Bilateral Nitrogen Interface Chemistry for Dendrite-Free Zinc–Iodine Batteries with Enhanced Four-Electron Redox Activity

Aqueous zinc-iodine (Zn-I₂) batteries, owing to their compelling combination of environmental friendliness, cost-effectiveness, and enhanced safety features, are regarded as promising candidates for large-scale energy storage systems. Nevertheless, the limited I₂/2I^- two-electron redox chemistry and nonuniform Zn deposition critically impair the energy density and cycling stability of aqueous Zn-I₂ batteries, hindering their practical deployment.

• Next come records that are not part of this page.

Simulation summary

| Compound | Space group | System | Theory | Remark | Result |
|---|---|---|---|---|---|
| wurtzite GaN with Zn on 4.17% of the cation sites and Zr on 4.17% of the cation sites | - | stress-free, one quasi-random Ga44Zn2Zr2N48 cell | GGA-PBEsol | not checked against measurements | vL along c at constant D 7.67 km/s |
| bixbyite In2O3 | Ia-3 | Sr on In's site, on the 8a site with 6 O neighbours at a mean 2.18 Å | r²SCAN | this charge state isn't settled | local magnetic moment on the Sr atom in charge state +2, within its PAW sphere 0.00 μ_B |
| SiF₃/NiSi(010) (Ni/Si-terminated, axis convention b < a < c) | - | - | rev-vdW-DF2 | - | net Bader charge of the adsorbate -0.35 e; Δφ on adsorption at 1.16 nm² per adsorbate 0.44 eV; highest harmonic wavenumber of the adsorbate 891 1/cm |
| nitrided SiO2 on Si(001) | - | Si atom (bonded to 1 H at 1.46 Å and 3 O at 1.63 Å; 5.8 Å into the amorphous SiO2 from the interface) in a stack | r2SCAN ΔSCF on HSE06 geometries | atoms' shifts narrowly missed their lab check; one small model of the interface; the frozen core made Si's shifts 12% too large in test molecules; includes this model's interface dipole | Si 2p core-level shift with respect to the mean binding energy in the silicon interior 3.57 eV |
| SeCl₂⁻ + O dissociation channel of electron attachment to an isolated SeOCl₂ molecule | - | - | PBE0-D3(BJ)//ωB97X-D3(BJ) | not checked against measurements | thermochemical threshold Eth(0 K) 1.18 eV |
| As substituting for Si at the Σ7 (321)[-111] symmetric tilt grain boundary in diamond-cubic Si | - | charge number +1, interfacial solute concentration of one atom per 1.66 nm^2 | r²SCAN | not checked against measurements; no finite-size charge correction | segregation energy at the preferred site with respect to the substitutional position in bulk Si (negative = exothermic) -0.31 eV |
| CCHCH(O)CHCC* + O* -> CCHCH(O)CCC* + OH* on Ru (10-11) | - | - | rev-vdW-DF2 | this method missed its lab check; the barrier may be too low, as DFT didn't follow the whole path | ΔE‡ from the separately adsorbed reactants 1.76 eV |
| bare TiN(100) | - | surface Ti atom (bonded to 5 N, and to N of the adsorbate; 0.1 Å below the adsorbate-free surface's top heavy atom) beside intact adsorbed BuNH2, coverage 0.86 per nm² | r2SCAN ΔSCF on r2SCAN+rVV10 geometries | its lab check passed, but had no case like this; its calibration, in a metal, may not carry over | Ti 2p3/2 core-electron binding energy (CEBE) from EF on a scale anchored to one measured line 454.88 eV |
| Co (0001), bare | - | reaction [C2H5O]* + Ru(EtCp)2 → EtCp* + [C2H5O]Ru(EtCp) (Ru(EtCp)2 = bis(ethylcyclopentadienyl)ruthenium) at a full inhibitor layer of ethanol (bound by EtOH → C2H5O* + ½ H2; 5.4 per nm²), less one molecule per cell,, surface cell area 1.47 nm², p = 10 Pa | transition-state theory on r2SCAN+rVV10 | not checked against measurements; a lower path may exist; from a constrained structure, not a true saddle; the reference layer relaxed to a lower form; with estimated vibrations | log10 of the pre-exponential factor for the reaction from the adsorbed state in s⁻¹ at 250 °C 13.1; log k (base 10, k in s⁻¹) for the surface reaction from the adsorbed state at 250 °C -23.6 |
| 2×1-reconstructed clean Si(001) | - | reaction AsH2C(CH3)3(g) → AsHC(CH3)3* + H* (dissociative adsorption) at the two atoms of one dimer (bare Ge and bare Ge), lateral cell area of 2.36 nm² | r2SCAN+rVV10 | - | length of the newly formed As-Ge bond in the product 2.44 Å; length of the newly formed H-Ge bond in the product 1.54 Å |
| the gas-phase dissociative ionization e⁻ + C2F3Cl → CF2CCl + F⁺ + 2 e⁻ | - | parent molecule: chlorotrifluoroethylene | ωB97M-V//ωB97X-D3(BJ) | - | thermochemical threshold Eth(0 K) 22.54 eV |
| baddeleyite-type (P21/c) HfO₂ with 1.56% of O sites left empty and no charge compensation of the vacancies | - | clamping: polar-phase (001) plane at -2% biaxial strain, orientation: lowest in energy for this phase, cell: Hf₃₂O₆₃ | DFT-LDA | not checked against measurements | calculated band gap (counting any defect levels) 1.43 eV |
| t-ZrO₂ (110) slab in vacuum (P42/nmc, 6 cation layers) | - | 2×1 slab supercell, both faces clean, symmetry constraints on, (hkl) in the 3.6 × 3.6 × 5.2 Å setting | LDA on r2SCAN+rVV10 geometries | not checked against measurements | E(parent bulk) − E(monoclinic P21/c bulk) 54.7 meV per cation |
| sinoite (N₂OSi₂) | - | N vacancy paired with F at the O position, charge -1, spin 1/2, about C1 symmetry, nucleus: Si with 1 O at 1.66 Å, 2 N at 1.78 to 1.81 Å and 1 Si at 2.52 Å, 3.01 Å from the atom with the most spin | PBEsol on HSE06 geometries | the isotropic part lacks core polarization | isotropic part of the ²⁹Si hyperfine tensor -9.60 MHz; axial component b of the ²⁹Si hyperfine tensor (A∥ = a + 2b) -9.33 MHz |
| hydroxylated monoclinic HfO2(-111), with 2.3 terminal OH and 2.3 bridging OH per nm² | - | reaction HfCl4 → HfCl3* + Cl*, 1.31 nm² cell, gas at 10 Pa | transition-state theory on r2SCAN+rVV10 | this method missed its lab check on sticking probabilities; a higher saddle may lie on the way; other bonds change too | log10 of the pre-exponential factor for the reaction from the adsorbed state in s⁻¹ at 250 °C 12.4; log k (base 10, k in s⁻¹) for the surface reaction from the adsorbed state at 250 °C 8.8 |
| (101)-oriented α-cristobalite SiO₂ with a single-silanol surface concentration of 4.9 × 10¹⁴ cm⁻² | - | O atom (in C4H12NO3Si; bonded to 2 O) of the adsorbed product of the step O-SiMe2(NMe2)* + O3 → O-SiMe2(NMeCH2-OOOH)* (earlier: SiMe2(NMe2)2 binds at O-H and loses NMe2 as HNMe2), adsorption density 0.61 nm⁻² | PBEsol ΔSCF on r2SCAN+rVV10 geometries | not checked against measurements; the product may have lower forms; less sure, as electrons probably drifted into a level that the hole pulls down | core-level O 1s binding-energy shift (relative to O bonded to 2 O in gaseous O3) -6.38 eV |
| gaseous CF⁻ | - | triplet, anion of: carbon monofluoride | PBE0-D3(BJ)//ωB97X-D3(BJ) | the singlet is spin-contaminated, so the true gap is probably about twice this | singlet–triplet electronic energy gap (ES − ET) 0.33 eV |
| unsupported 6-cation-layer slab model of the brookite TiO₂ (001) surface | - | 5 adsorbed HF per face per 50 Å² surface unit cell, indices based on a 9.2 × 5.4 × 5.1 Å unit cell | one-shot HSE06 on r2SCAN+rVV10 orbitals and geometries | this method missed its lab check; some molecules are loosely bound and turn easily; sensitive to the arrangement of H; the k-mesh can miss a band edge | ionization energy from the bulk VBM averaged over both surfaces 8.39 eV |
| isolated neutral O–Nb atom pair | - | lowest state found, referenced to the free atoms | scalar-relativistic Hartree-Fock | not checked against measurements | interaction energy ΔE_int at 0.45 Å 915.4 eV; interaction energy ΔE_int at 0.5 Å 682.3 eV; interaction energy ΔE_int at 0.6 Å 390.0 eV; interaction energy ΔE_int at 0.7 Å 220.0 eV; interaction energy ΔE_int at 0.8 Å 122.0 eV; interaction energy ΔE_int at 0.9 Å 67.62 eV |
| wurtzite GaN | P63mc | interstitial H, charge +1, no free-carrier scattering, 1e20 defects/cm³, averaged over directions | HSE06 (partly with r2SCAN force constants) + T-matrix and Boltzmann transport | the same calculation in r2SCAN missed its lab check on dopants that give free carriers; the defect's scattering is probably a little low; rough, as an atom is too loosely held to be harmonic | lattice thermal conductivity κL at room temperature with the defect modeled as a massless force-constant perturbation 101 W/(m·K) |
| wurtzite-structure AlN with 8.33% of its cation sites occupied by Gd | - | (0001) film, biaxial strain ε = -3%, one quasi-random cation arrangement in an Al₄₄Gd₄N₄₈ cell | DFT-LDA | not checked against measurements | basal-plane static dielectric constant at fixed strain 8.63; static dielectric constant along c at fixed strain 10.10 |
| gas-phase reaction TaF4(NiPr2) → TaF4(NHiPr) + propene | - | - | transition-state theory on CCSD(T)//PBE0-D3(BJ) | not checked against measurements | log10 k_uni (s⁻¹) in the high-pressure limit at 200 °C -13.9; log10 k_uni (s⁻¹) in the high-pressure limit at 300 °C -9.0; log10 k_uni (s⁻¹) in the high-pressure limit at 400 °C -5.6 |
| amorphous SiBCN containing 8 atomic percent hydrogen (modeled as Si₂₈B₂₄N₅₄C₈H₁₀) | - | reaction B-C + H2 → B-H + H-C of one molecule with one B-C bond, one site chosen for a low TS energy: bond length 1.64 Å, B under attack bound to 1 N and 2 C, departing C bound to 2 B and 2 Si at 91°, 117° and 121° from the bond | r2SCAN on r2SCAN+rVV10 geometries | barely checked against measurements; the glass is a bond-switching model; other bonds change too; this glass's gap and easiest reactions may be those of defects; probably about 0.2 eV too low, to judge by coupled cluster on molecules | ETS (vs. free gas + empty glass) 0.71 eV; activation energy relative to the molecule's lowest-energy state next to the bond 0.77 eV |
| W | Im-3m | suspended (110)-oriented film, 0.67 nm in thickness,, 3 atomic layers thick, top surface covered by an ordered nitrogen overlayer at 7 atoms nm⁻² | r²SCAN | - | separation of atomic planes 1 and 2 from the top after relaxation 2.244 Å; separation of atomic planes 2 and 3 from the top after relaxation 2.167 Å |
| gaseous GaMe2Br⁻ | - | doublet, anion of: bromodimethylgallium | ωB97X-D3(BJ) | - | distance from central Ga to ligand C 2.023 Å; Ga-Br internuclear distance 2.487 Å; θ(Br–Ga–C) 104 degrees; carbon–gallium–carbon angle 114 degrees |
| Sn(SiH₃)⁻ + H dissociation channel of electron attachment to an isolated SnH(SiH₃) molecule | - | - | CCSD(T)//ωB97X-D3(BJ) | not checked against measurements | thermochemical threshold Eth(0 K) 0.98 eV |
| amorphous mixed oxide of indium, gallium and zinc in the atomic proportions 3:1:2 | - | O atom (bonded to 2 In and 1 Ga; 2.82 Å from the defect) at an O vacancy holding two H (charge +2; as one H on metal and a hydroxyl; the missing O was bonded to 4 In; nearest metals In at 2.0 Å, In at 2.2 Å, In at 2.3 Å, In at 2.5 Å and Ga at 3.5 Å) | r²SCAN | not checked against measurements; a learned potential made the glass; includes a lasting rearrangement of the glass; without the cell's charged background, about 0.2 eV higher per unit of positive charge; with the core hole its sign may differ | O 1s XPS binding energy shift (initial-state approximation) referenced to the mean of all O sites in the defect-free film 0.70 eV; initial-state O 1s core-level shift (CLS) from the same atom's binding energy in the pristine structure 0.24 eV |
| intermediate in the gas-phase protonolysis reaction Rh(CH₂CHCH₂)(CO)₂ + HI → RhI(CO)₂ + CH₃CHCH₂ | - | 2S+1 = 1, sole reacting bonds present: Rh–C (reactant side), Rh–I (product side) | PW6B95-D3(BJ)//ωB97X-D3(BJ) | not checked against measurements | enthalpy relative to the separated reactants at 298 K -25.4 kJ mol⁻¹ |
| amorphous mixed oxide of indium, gallium and zinc in the atomic proportions 5:1:3 | - | O atom (bonded to 1 In, 1 Ga and 1 Zn; 3.04 Å from the defect) at interstitial H (charge +1; as a hydroxyl; nearest metals In at 2.5 Å, In at 2.6 Å, In at 2.7 Å, In at 2.7 Å and In at 3.0 Å) | LAK on r2SCAN geometries | such values missed their lab check; a learned potential made the glass; the sign means little, as η is near 1 | C_Q (e²qQ/h) of ¹⁷O 3.18 MHz |
| adsorbed cyclo[CH₂CH₂CH₂CH₂CH₂CH₂] on the Al-terminated Al₃Ti(110) surface | - | - | detailed balance with unit sticking on optB88-vdW//rev-vdW-DF2 | the same calculation in rev-vdW-DF2 missed its lab check on binding energies | log10(k_des/s⁻¹) at 200 °C 10.3; log10(k_des/s⁻¹) at 300 °C 11.0; log10(k_des/s⁻¹) at 400 °C 11.5 |
| isolated neutral Rh–Hf atom pair | - | energy: CM frame, scattering: classical, potential: repulsive part, state: lowest found | scalar-relativistic PBE0 | not checked against measurements | momentum-transfer cross section at 100 eV 4.66 Å²; momentum-transfer cross section at 300 eV 3.18 Å²; momentum-transfer cross section at 1000 eV 1.91 Å²; momentum-transfer cross section at 3000 eV 1.08 Å² |
| gaseous C6F14 | - | name: perfluorohexane | ωB97M-V//ωB97X-D3(BJ) | - | C(2p) component of the excess-electron orbital of the anion at a strongly stretched geometry 51 %; F(2p) component of the excess-electron orbital of the anion at a strongly stretched geometry 38 %; share of the extra electron's orbital in the much stretched anion that lies outside the free atoms' occupied shells 5 %; root-mean-square radius of the extra electron's orbital in the much stretched anion 1.6 Å |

Herein, multifunctional cyclohexylamine hydrochloride (CHAH) additive is introduced into the ZnSO₄ electrolyte, which synergistically enables a dendrite-free Zn anode for extended cyclability and simultaneously activates a stable four-electron 2I⁺/I₂/2I^- redox chemistry at the I₂ cathode. Combined experimental characterization and theoretical calculations reveal that the cyclohexylamine (CHA) reconstructs the Zn²⁺ solvation structure by displacing active H₂O, while fostering a nitrogen-rich solid electrolyte interphase on the Zn anode at the same time. It suppresses parasitic reactions and enables excellent Zn plating/stripping cycling for 2150 h at 1 mA cm^-2/1 mAh cm^-2. Furthermore, nucleophilic amine groups in CHA act synergistically with Cl^- to coordinate I⁺ by forming (2CHA)ICl, which improves four-electron 2I⁺/I₂/2I^- redox kinetics and achieves exceptional Zn-I₂ battery performances (256.3 mAh g^-1 at 10 A g^-1). This bilateral nitrogen interface chemistry mechanism offers key insights into the development of high-performance Zn-I₂ batteries.